As NATO's second largest military ally, Turkey is now a source of instability; this at a time that neighboring Syria is immersed in civil war/popular uprising, Iran is engaged in self-defense against the West, and NATO is failing miserably to depose Libya's Gaddhafi. On 29 July 2011, Turkey's Chief of General Staff General Isik Kosaner along with three other top military commanders resigned in protest over Prime Minister Tayyip Erdogan's decision to detain 250 officers accused of conspiring against the duly-elected government.

It is true that Turkey's judicial system is corrupt and subject to political manipulation, and to that extent the generals are correct to level accusations against Erdogan who remains popular and whose goal is to co-opt the military so he can achieve his dream of becoming a de facto modern day 'Ottoman Sultan' who transcends the long-standing Kemalist secularist tradition. The divide in Turkey between the Kemalist secularist elements and Erdogan's socio-culturally conservative Justice and Development Party is now threatening to destabilize the political arena and undercut the thriving economy.

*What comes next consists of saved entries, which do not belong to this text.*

Ba 12.558 12.555 14.245
O 14.642 14.642 14.246
Ba 8.381 16.733 14.238
Ba 16.727 16.725 14.233

One As vacancy (As17Ba27O45Sc18Zn18, charge +2, atomic moments summing to 0.3 μB), loosely relaxed in r2SCAN:
125
Lattice="12.5574 0 0 0 12.5574 0 6.2787 6.2787 14.2506" pbc="T T T"
Ba 6.278 2.087 0.008
O 4.18 4.179 -0.001
O 8.374 4.179 0.001
O 12.557 4.154 0.004
Ba 2.089 6.276 0.007
Ba 6.278 6.275 0
Ba 10.467 6.276 0.006
O 4.181 8.373 0
O 8.374 8.373 0.002
O 12.557 8.397 0.005
Ba 6.278 10.465 0.005
O 4.156 12.555 0.004
O 8.399 12.555 0.005
Sc 12.557 12.555 1.926
Sc 4.186 4.184 1.978
Sc 8.372 4.184 1.98
Sc 12.558 4.175 1.981
Sc 4.186 8.369 1.979
Sc 8.371 8.369 1.982
Sc 12.558 8.377 1.982
Sc 4.177 12.556 1.981
Sc 8.379 12.556 1.982
O 6.279 4.181 2.242
O 4.184 6.277 2.242
O 8.377 6.277 2.242
O 12.558 6.277 2.24
O 6.279 8.374 2.242
O 6.279 12.555 2.239
O 4.181 2.088 2.258
O 8.379 2.088 2.258
O 12.558 2.071 2.309
O 2.09 4.178 2.259
O 10.468 4.179 2.258
O 2.09 8.376 2.258
O 10.468 8.374 2.258
O 4.182 10.466 2.258
O 8.377 10.466 2.258
O 12.557 10.482 2.306
O 2.073 12.555 2.307
O 10.484 12.554 2.306
Ba 2.108 2.105 3.944
Ba 6.28 2.094 3.942
Ba 10.45 2.108 3.943
Ba 2.097 6.279 3.942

In a statement to the press, Turkey's chief of staff declared:  "They tried to create the impression that the Turkish Armed Forces was a criminal organization and ... the biased media encouraged this with all kinds of false stories, smears and allegations." 
While Erdogan has done all he could to diminish the military's dominance, the idea that Turkey will have a weak military and be free of its ubiquitous role in every aspect of society is unthinkable for now. No matter what Kosaner states, it is true that the military would love to rid the country of Erdogan who has been using induction into the EU as a pretext to curb the military's powers. Interestingly, Erdogan goes along with military objectives in rhetoric, while through back channels he plans to undermine the military's goals. This is in cases where it concerns the Kurdish minority, Cyprus, the EU and the Middle East.

The only way for Erdogan to emerge even stronger is to weaken the military's role, and the only way to do that is by precipitating a crisis of constitutional proportions, so he can replace the Kemalists with his own men.  By naming paramilitary Gendarmerie commander General Necdet Ozel as new head of land forces, and acting deputy chief of general staff, Erdogan was signaling to Kemalists that their era is finished. That Erdogan chose to move against the old guard in the armed force now is not an accident.

To contain inflation, the central bank took steps to stop the lira's sharp fall arising from economic instability. All of this is a huge gamble for Erdogan who is a masterful politician. However, how long will smoke and mirrors continue to work for this consummate charismatic politician is any one's guess. Removing the top brass in the military may have been the key to Erdogan's plan to impose total control over the institutional structure. However, the military is in every aspect of society and it is almost impossible to rid them of their influence. Moreover, is it in Erdogan's best interest not to have the Kemalists in a relatively strong opposition, given that they help maintain consensus in society?